Labor economists study how the supply and demand for labor impacts the relationship between employees and employers. A person with this position may analyze how the availability of laborers affects the wages an employer pays. Also, a labor economist may seek to determine the causes of unemployment. Salary trends and demographic changes such as the age of the workforce and availability of cheaper forms of labor provided by unskilled workers or immigrants are two other issues that influence the labor market and are studied by a labor economist. Private companies and governments most often hire labor economists.
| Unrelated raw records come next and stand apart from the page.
PBEsol run on TiPtZn2 [Fm-3m] finished: atomic volume = 14 A^3/atom
PBE run on GdYO3 [P3m1] finished: total magnetic moment per atom = 1.4 μB per atom
PBE+U run on SrNi4O7 [C2/c] finished: atomic volume = 14 A^3/atom
PET-OMat-S (machine-learned potential) run on Ag2GaAlO4 [P-6m2], biaxially strained by +1.6% in the (10-10) plane finished: elastic strain energy = 6.238 meV/atom, ⟨σ_∥⟩ (tension positive) = 5.077 GPa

Compound & Case & Method & Result \\
\hline
gaseous SnCl2(OiPr) & name: dichloro(isopropoxo)tin & ωB97X-D3(BJ) & highest Hirshfeld spin population on one Cl atom 0.14; Hirshfeld spin population on the isopropoxo ligand 0.17 \\
gaseous SnCl2(NEtMe) & name: dichloro(ethylmethylamido)tin & ωB97X-D3(BJ) & highest Hirshfeld spin population on one Cl atom 0.03; Hirshfeld spin population on the ethylmethylamido ligand 0.96 \\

First-principles data

Na<sub>7</sub>Cu<sub>2</sub>Ag<sub>2</sub>TlAs<sub>4</sub> (P1)
functional: r2SCAN+rVV10
heat of formation: -0.39 eV/atom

{"formula": "(0001) surface of AlN with three fluorine atoms for every four outermost aluminum atoms", "case": "Cl atom (in Cl3Si; bonded to Si; Cl-Si 1.98 Å; one of 2 alike) of reacted SiCl4 (split into Cl3Si (on F) and Cl (on Al)), at a coverage of 1.00/nm²", "xc": "HSE06 ΔSCF on r2SCAN+rVV10 geometries", "remark": "not checked against measurements; the slab has an unscreened polarization field; other products may be lower", "core-level Cl 2p3/2 binding-energy shift (relative to Cl bonded to Si in gaseous SiCl4) [eV]": 0.13}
Computed values

| Compound | Symmetry | Case | lab value | Method | Remark | Formation enthalpy [eV atom⁻¹] |
|---|---|---|---|---|---|---|
| tetragonal silicon diselenide | I-42d | - | SiSe2 (Ibam): formation enthalpy = -180 kJ/mol (298 K, thermochemical tables) | HSE06 | - | -0.50 |
| hexagonal ordered Hf₀.₅Ti₀.₅S₂ | P-6m2 | superlattice with a 1 + 1 repeat | - | r2SCAN+D3(BJ) | - | -1.51 |
| monoclinic Pb₃SSeSnTe₂ | Cm | superlattice with a 1 + 1 repeat | - | TM | doubtful: it includes the strain energy of another functional's geometry | -0.43 |
| monoclinic AgAl | P2₁/m | - | - | r2SCAN-L | doubtful: it includes the strain energy of another functional's geometry | 0.01 |
| rhombohedral O₂Pb₃Sn₂Sr₃ | R-3m | superlattice with a 2 + 2 repeat | - | GGA-PBEsol | - | -0.98 |
| Hf3N | R-3c | - | - | r²SCAN | - | -1.08 |
| cubic CZr₄ | Pm-3m | - | - | r²SCAN | - | -0.32 |
| BaSrMg6Ag4 | Pmmm | 1 + 1 superlattice | - | PET-OMat-S (machine-learned potential) | - | -0.22 |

Usually, labor economists focus primarily on the population that is eligible to participate in the workforce; this group is called the labor force. To meet his requirement, the subjects studied must be of legal working age in accordance to the laws and policies of the country or municipality where they live, they must not be in the military or physically or mentally incapacitated, and they must have jobs or be in the process of actively seeking work. A labor economist uses this information to measure the health of the labor market and hypothesize about its future.
Labor economists determine whether wages will rise or fall by reviewing certain characteristics of the labor force. Members of the labor force may earn higher wages if the jobs they are working at or seeking require the advanced skills, expertise, or education credentials that they possess. If a certain position requires little skill and has a high number of potential laborers waiting to fill it, wages may decrease. Furthermore, a labor economist studies how immigrants of a certain skill or background affect the labor market.
Unemployment is another aspect of the labor market that labor economists focus on. By subtracting the number of people currently employed from the number of people comprising the entire labor force, a labor economist can determine the unemployment level. Furthermore, labor economists devise the unemployment rate for a community by dividing the level of unemployment by the entire labor force.
People seeking work in this field may be hired by companies seeking information about their hiring or payment practices or by governments seeking information on the wages and employment prospects of their citizens. A bachelor’s degree in economics is a minimum requirement for the position and some employers require master’s degrees or doctorate degrees. Labor economists must also be skilled speakers and writers because many of their findings will be presented via oral or written reports.